We all have these thoughts.
We all make plans about what we’ll do next month, next week, tomorrow.
But here’s the thing: most of us never cross the bridge from wanting to doing.
When I think back to 2019, I had this clear vision of becoming a writer. I spent months researching what writers do, what tools they use, which platforms are best, and how much they earn. I consumed everything about writing except… writing itself.
I was stuck in the preparation loop.
And it took me almost 8 months to realize that I was just finding excuses to delay the actual work. Because starting felt scary. What if I’m not good enough? What if no one reads it? What if I fail?
These questions kept me in the safe zone of planning.
But the reality is:
You don’t need to be ready to start.
You just need to start getting ready.
When I finally wrote my first blog post for that content writing group, it was terrible. I remember reading it again after hitting send and cringing at some sentences. But you know what? No one cared. I still got paid. And more importantly, I learned more from that one piece than from all the months I spent “preparing.”
The gap between wanting and doing isn’t about skills.
It’s not even about having the perfect plan.
It’s about being okay with being bad at something initially.
Most people who say “I want to write” actually mean “I want to have written.” They love the idea of being a writer, but they hate the messy middle where you don’t know what you’re doing.
I see this pattern everywhere now:
People wanting to start a business but never launching.
People wanting to learn a skill but never practicing.
People wanting to create but never shipping.
The secret that took me years to understand?
Action creates clarity.
You can’t think your way into doing. You have to do your way into clarity. When you start, even badly, you get feedback. You see what works. You understand what you actually enjoy vs what you thought you’d enjoy.

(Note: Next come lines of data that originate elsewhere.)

Calculated properties

formula; symmetry; system; functional; remark; result; observed
cubic Au1 Sb1 Ta6; Pm-3; -; DFT (PBE); doubtful; electronic density of states near the Fermi level (within about 0.4 eV) 1.099 states/eV per atom; -
trigonal As1 In3 Sb2; P-3m1; (10-10) facet, t_film = 7.1 Å; DFT (PBEsol); -; vacuum work function 4.22 eV; -
GaAlO3; Cm; -; PBE0; -; calculated VBM–CBM gap 5.55 eV; GaAlO3 (alloy, R-3c): band gap 6.45 eV (film, XPS energy-loss onset)
GeBi2Sb2Te7; P3m1; Ti substituting for Sb (site 2 of 2), 1 in 6; rev-vdW-DF2; -; "lattice parameter a 4.328 Å; lattice constant c 23.73 Å; mean dopant-site bond length (CN = 6) 2.871 Å; ΔV/V (per-atom volumes) -0.791 %"; -
SrAlSi; P-6m2; (11-20) surface, 6.4 Å film; r2SCAN meta-GGA; doubtful; electronic density of states near the Fermi level (within about 0.2 eV) 0.361 states/eV per atom; -
rhombohedral ordered PbS₀.₅Se₀.₅; R-3m; (11-20) facet, t_film = 4.2 Å; revPBE; -; electron affinity (EA) 2.98 eV; -
tetragonal S2 Sc2 Se1; I-4m2; -; r2SCAN meta-GGA; -; lowest q = 0 optical phonon frequency ν_opt (minus sign if imaginary) 61.14 1/cm; -
InAl2P3; Cmc21; (100) surface, 12.0 Å film; HSE06@PBE; -; calculated smallest direct gap 2.856 eV; -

{"formula": "anosovite-type Ta3N5", "case": "compare: elements", "xc": "BEEF-vdW", "formation energy calculated with the BEEF-vdW functional [eV per atom]": -0.984, "standard deviation σ_BEEF of the formation energy E_f [eV per atom]": 0.224, "experiment": "formation enthalpy -849.8 kJ/mol (powder, high-temperature oxide melt drop solution calorimetry)"}
{"formula": "Cs2ThB6O12", "sg": "R-3", "case": "compare: mixture", "xc": "BEEF-vdW", "remark": "relaxed again to a c axis 9% longer than its try's", "formation energy calculated with the BEEF-vdW functional [eV per atom]": -2.642, "standard deviation σ_BEEF of the formation energy E_f [eV per atom]": 0.232, "spread of ΔE = E − E(competing-phase mixture) [meV/atom]": 26, "share of ensemble functionals that energetically favor it over the mixture of competing phases [%]": 62}
{"formula": "Ca3AuN", "sg": "Pm-3m", "case": "compare: mixture", "xc": "BEEF-vdW", "formation energy calculated with the BEEF-vdW functional [eV per atom]": -0.785, "standard deviation σ_BEEF of the formation energy E_f [eV per atom]": 0.240, "spread of ΔE = E − E(competing-phase mixture) [meV/atom]": 22, "share of ensemble functionals that energetically favor it over the mixture of competing phases [%]": 37}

Computed values

| crystal | system | functional | remark | initial-state O 1s core-level binding energy shift relative to the O average in the defect-free film [eV] | initial-state O 1s core-level shift (CLS) from the same atom's binding energy in the pristine structure [eV] |
|---|---|---|---|---|---|
| InGaZnO₄ (amorphous, low density, 4.75 g/cm³) | O atom (bonded to 2 In and 2 Zn; 2.88 Å from the defect) at an O vacancy holding one H (charge -1; as H on metal; the missing O was bonded to 1 In and 3 Zn; nearest metals Zn at 1.7 Å, In at 2.0 Å, Zn at 2.3 Å, Zn at 3.1 Å and Zn at 3.2 Å) | r2SCAN | not checked against measurements; a learned potential made the glass; it may ionize in a larger cell; metals trap two of the electrons, and in HSE06 such forms are almost never as stable as charge +1; without the cell's charged background, about 0.2 eV higher per unit of positive charge; with the core hole its sign may differ | -0.17 | -0.27 |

| Compound | Symmetry | Case | Functional | Remark | ΔEf [eV atom⁻¹] |
|---|---|---|---|---|---|
| NaLiGe2Ta2O10 | C2 | - | DFT (PBEsol) | - | -2.37 |
| yttrium monochloride | #166 | 2D slab, 1 layer | PET-OMat-S (machine-learned potential) | doubtful: it includes the strain energy of another functional's geometry | -1.64 |
| ordered WGe₀.₄Si₁.₆ | #107 | - | DFT (PBEsol) | - | -0.35 |
| Ge₄Pb₃Sn | #121 | - | DFT (PBE) | doubtful: it includes the strain energy of another functional's geometry | 0.19 |
| MoSe₂Te₂W | #6 | - | PBE+D3(BJ) | - | -0.38 |
| Al₂HfNiTi₃Zr₂ | #38 | - | SevenNet-0 (machine-learned potential) | - | -0.30 |
| CaLi₄Nb₄O₁₄Sr | #38 | - | DFT (PBEsol) | - | -2.79 |
| AgAu₂Pt₃ | #5 | - | r²SCAN+rVV10 | doubtful: it includes the strain energy of another functional's geometry | 0.02 |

Calculated properties

When LiSrAl₃P₄ in P4̄3m is calculated with GGA-PBE, the calculated band gap is 1.4 eV.
We ran HSE on a sheet of SnPtSSe3 in Pm (4 layers) and found that its calculated band gap is 0.7 eV.
When a (100)-oriented LuTiO₃Cl surface in C2/m (4.8 Å thick layer) is calculated with GGA-PBE, the calculated band gap is 2.5 eV.
When ordered In₀.₇₅Ga₀.₂₅P₀.₂₅As₀.₇₅ in Pm is calculated with RPBE+D3 (remark: doubtful: the gap is so narrow that the bands may be crossed or inverted), the calculated band gap is 0.1 eV.
We ran HSE06@PBE on a sheet of InGaSe2 and found that its calculated band gap is 2.5 eV.
When ordered BaZr₀.₅Hf₀.₅O₃ in Fm3̄m is calculated with HSE06@PBE, the calculated band gap is 5.2 eV.
We ran PW91 on a sheet of Ge10SiCP12 and found that its calculated band gap is 1.3 eV.
When BaEuO2 in P4/mmm is calculated with GGA-PBE, the calculated band gap is 0.0 eV.
We ran HSE on a sheet of SnPtS2Se2 in Pm (1 layer) and found that its calculated band gap is 1.7 eV.
We ran HSE on a (112̄0)-oriented Si₃GeSn₂ surface in P3m1 (H-terminated 6.3 Å slab) and found that its calculated band gap is 2.1 eV.
We ran GGA-PBEsol on a (110)-oriented RhCoAl₂ surface in P4/mmm (4.2 Å thick layer) and found that its calculated band gap is 0.0 eV.
When a (010)-oriented In₃P₂As surface in Imm2 (6.3 Å thick layer) is calculated with r²SCAN, the calculated band gap is 0.8 eV.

Computed values

| Formula | Symmetry | System | Functional | Remark | Result |
|---|---|---|---|---|---|
| Cu2SnTe3 | Imm2 | (101) surface | r2SCAN+rVV10 | - | specific surface energy 0.42 J/m² |
| SnSe(100) [Pnma] on CuSbS2(001) [Pnma] | - | - | r2SCAN+rVV10 | - | interfacial work of separation 0.440 J/m²; minimum atom–atom distance between film and substrate 2.52 Å; interface dipole -0.405 eV |
| Cu2SnTe3(010) [Imm2] on CuAl(11-2) [C2/m] | - | - | r2SCAN+rVV10 | - | interfacial work of separation 1.30 J/m²; minimum atom–atom distance between film and substrate 2.43 Å; contact potential 0.0896 eV |
| BN(110) [F-43m]/MgTi2O5(001) [Cmcm] junction, coincidence cell 3 | - | - | r2SCAN+rVV10 with HSE06 band edges | - | valence-band offset (BN minus MgTi2O5) 1.87 eV; conduction-band offset (BN minus MgTi2O5) 3.21 eV |
| interface between Ni3Tc and a-ZrO2 | - | - | r²SCAN | a learned potential made the glass; this method failed a lab check: effective work function on HfO₂ | effective workfunction Φ_eff 4.40 eV |
| P21/m V2O5(001) on F-43m BeS(111)B | - | - | r2SCAN+rVV10 | - | interfacial work of separation 0.639 J/m²; minimum atom–atom distance between film and substrate 1.56 Å; interface dipole 0.857 eV |
| Ge0.875Sn0.125/Si0.03125Ge0.84375Sn0.125 heterostructure on a (001) Ge substrate | - | - | HSE06 + spin-orbit coupling | - | conduction-band offset (Si0.03125Ge0.84375Sn0.125 minus Ge0.875Sn0.125) 0.0290 eV; valence-band offset (Ge0.875Sn0.125 minus Si0.03125Ge0.84375Sn0.125) 0.0240 eV; theoretical band gap Eg of Si0.03125Ge0.84375Sn0.125 0.436 eV |
| Fe(100) [Im-3m] on TaN(100) [Fm-3m] | - | - | r2SCAN+rVV10 | - | interfacial work of separation 2.68 J/m²; minimum atom–atom distance between film and substrate 1.98 Å; contact potential 0.887 eV |
| ordered In0.875Ga0.125P | No. 216 | - | HSE06 with spin-orbit coupling where it matters, at 300 K | - | density of states effective mass for electrons mde with the HSE06 hybrid functional 0.10 m_0 |
| Cr(110) in contact with ZnO(10−10) | - | - | r2SCAN+rVV10 | this method failed a lab check: a work of adhesion's change between two substrates | interfacial work of separation 2.29 J/m²; work of adhesion (lesser of the work of separation and twice the metal surface energy) 2.29 J/m²; wetting angle θ 106 deg |
| Zr(10-10) [P63/mmc]/CaO(100) [Fm-3m] interface | - | - | r2SCAN+rVV10 with HSE06 band edges | this method failed a lab check: a barrier's change between two metals on one substrate | electron injection barrier 0.925 eV; hole injection barrier 4.39 eV |
| Ag(100) [Fm-3m]/Mg2SiO4(100) [Pnma] interface | - | - | r2SCAN+rVV10 with HSE06 band edges | this method failed a lab check: a barrier's change between two metals on one substrate | electron injection barrier 3.38 eV; hole injection barrier 3.40 eV |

Here’s what helped me finally bridge that gap:
- I stopped waiting for motivation. Motivation comes after you start, not before.
- I permitted myself to suck. My first 50 pieces of writing were average at best.
- I focused on reps over results. Just show up and do the work.
- I made it embarrassingly small. Can’t write 1000 words? Write 100.
The person who writes badly every day will beat the person who plans to write perfectly someday.
Because one of them is actually writing.
I’m not saying planning is useless. But at some point, you have to move. You have to ship something. You have to put yourself out there and accept that it won’t be perfect.
Here’s the interesting part: once you start doing it, the gap gets smaller. Doing becomes easier. You build momentum. You develop confidence not from planning, but from proof that you can actually do it.
So if you’re sitting on something you want to do, ask yourself: Am I actually planning, or am I just avoiding?
The gap between wanting and doing isn’t wide.
It’s just uncomfortable. And the only way across is to start walking.